Image of space captured from Webb Telescope.

Scientists with the James Webb Space Telescope (JWST) are thrilled as the sensitive telescope has detected a special molecule for the first time.

The Orion Nebula is a beloved object of the night sky. In addition to being a beautiful region to admire, it’s also packed with science about our origins. Using JWST’s penetrating capabilities, astronomers picked up a signal for methyl cation (CH3+) within the Orion Nebula. CH3+ might play an important role in creating carbon-based molecules, the building blocks of all known life.

On Monday, JWST officials from NASA and the European Space Agency (ESA) published several dazzling images from the telescope’s survey of the Orion Nebula.

Orion’s secrets

The Orion Nebula, located about 1,350 light-years from Earth, is a daycare of fledgling stars.

The Orion Bar region. Denser, cloudier material crosses diagonally at the bottom right of this image.

ESA/Webb, NASA, CSA, M. Zamani (ESA/Webb), the PDRs4All ERS Team

Sometimes, it gets crowded and rambunctious. With JWST, astronomers focused on a dynamic corner called the Orion Bar. In this place, newborn and young stars release high-ultraviolet light that comes across dense clouds of material, and slams into them. This erodes the Orion Bar, and warps the chemistry of the baby stars’ protoplanetary disks, where material sloshes around and may eventually form planets.

One of these disks, called d203-506, orbits a star only about a tenth of the Sun’s mass. Young, hot, massive stars bombard it with ultraviolet radiation, giving d203-506 an extended shape. Meteorites suggest the Solar System had a similar experience. An ancient, massive star may have burned brightly and died fast, but doused the Sun and the building blocks of our planets with radiation before perishing.

The frigid orbit JWST takes around Earth about a million miles away means the telescope can detect new molecules.
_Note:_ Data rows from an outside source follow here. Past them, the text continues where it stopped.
DFT results

Formula & Space group & Theory & Remark & Magnetic moment [μB per atom] \\
\hline
LuAgSn & P-62m & DFT (PBE) & - & 0.0 \\
Bi2Ge2TeSe4 & P-3m1 & HSE06+D3 & - & 0.0 \\
VAs2 & C2/m & r2SCAN meta-GGA & - & 0.0 \\
KIrSe2 & P63/mmc & DFT (PBE) & - & 0.0 \\
NaCo4Se4 & Pmm2 & r2SCAN meta-GGA & - & 0.0 \\
3R-Ta2CS2 & - & r2SCAN+D3 & - & 0.0 \\
BaBi3Fe4O12 & Pm & r2SCAN+U & - & 0.0 \\
TbCu3S3 & R-3 & HSE06 hybrid DFT & 4f moments left out & 0.0 \\
fluorite-type SrF2 & - & r2SCAN meta-GGA & - & 0.0 \\
KFeO2 & I-4 & r2SCAN+U & - & 0.1 \\
LiScSi & F-43m & r2SCAN+rVV10 & - & 0.0 \\
Sc3Pb & Pm-3m & DFT (PBE) & - & 0.6 \\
Calculated properties

Crystal	Method	Work of separation (WoS) [J/m²]	Minimum interfacial distance [angstrom]	Φ(NdSe) − Φ(MnPd) [eV]
MnPd(001) with a NdSe(100) overlayer	r2SCAN+rVV10	2.23	3.00	-1.67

DFT results

Compound  Symmetry  Theory  Result
Hf4Cr2CN  No. 164  PET-OMat-S (machine-learned potential)  single-crystal elastic constant C44 59.75 GPa; ν_H 0.306; isotropic aggregate V_P 4.780 km s⁻¹; transverse elastic wave velocity in the polycrystal 2.529 km s⁻¹; Debye characteristic temperature from elastic data 336.5 K
YAg3Si2  P6/mmm  MACE-MPA-0 (machine-learned potential)  single-crystal elastic constant C44 33.40 GPa
Co4SiGe3  No. 146  GGA-PBEsol  single-crystal elastic constant C44 88.75 GPa; ν_H 0.291; isotropic aggregate V_P 6.123 km s⁻¹; transverse elastic wave velocity in the polycrystal 3.325 km s⁻¹; Debye characteristic temperature from elastic data 488.4 K
In4GaSb5  No. 160  PET-OMAD-S (machine-learned potential)  single-crystal elastic constant C44 18.17 GPa; ν_H 0.288; H_V (empirical estimate) 3.135 GPa; isotropic aggregate V_P 3.513 km s⁻¹; transverse elastic wave velocity in the polycrystal 1.916 km s⁻¹; Debye characteristic temperature from elastic data 197.5 K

- roquesite (copper indium sulfide): r2SCANh lattice parameter a 5.517 Å, c 11.137 Å; vs experimental value: a = 5.51 Å (chalcopyrite)
- AlB2-type ZrB2 (space group P6/mmm): r2SCANh formation energy per atom -1.09 eV atom⁻¹; vs experimental value: formation enthalpy -326.6 kJ/mol (AlB2 type (C32))
- monoclinic CuGa3K2Se6 (space group C2/c): rev-vdW-DF2 cell volume per atom 26.4 A^3/atom; vs experimental value: volume 26.18 Å³/atom (293 K, diffraction)
- bixbyite indium oxide (space group Ia-3): DFT-LDA cell volume per atom 12.7 A^3/atom; vs experimental value: volume 12.94 Å³/atom (diffraction)
- CaTi2O4-type magnesium chromite: r2SCAN+D4 (remark: in its own antiferromagnetic order) net spin moment 0.00 Bohr magnetons per atom
- double perovskite strontium aluminum niobate: r2SCAN+rVV10 cell volume per atom 11.7 A^3/atom
- tetragonal GeLi2PbS4 (space group I-42m), at the r2SCAN geometry: HSE calculated E_g 3.05 eV; vs experimental value: band gap 2.41 eV (tetragonal)
- orthorhombic chromium(III) oxychloride (space group Pmmn): r²SCAN B_0 37 GPa; vs experimental value: bulk modulus 29 GPa (orthorhombic FeOCl-type layered ambient phase, single crystal, single-crystal x-ray diffraction in diamond anvil cell)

And within the protoplanetary disk, JWST detected a signal for CH3+. This molecule is simple, but has a fascinating property: It can initiate the growth of more complex carbon-based molecules.

JWST officials write that CH3+ is “significant enough that it has been theorized to be the cornerstone of interstellar organic chemistry, yet until now it has never been detected.”

The Orion Bar region, but with a zoomed-in view of the protoplanetary disk system d203-506.

ESA/Webb, NASA, CSA, M. Zamani (ESA/Webb), the PDRs4All ERS Team

The JWST survey

To make this discovery, the international team of researchers relied on two JWST instruments: the Mid-Infrared Instrument (MIRI) and the Near-Infrared Camera (NIRCam). According to NASA and ESA, this work required a partnership between astronomers and laboratory spectroscopists. (Spectroscopy is the analysis of light to see what material is present there.)

The work is part of a JWST Early Release Science program called PDRs4ALL.

The telescope will reach a special milestone in July — the one-year anniversary of when the first public data from JWST became public and stunned the world.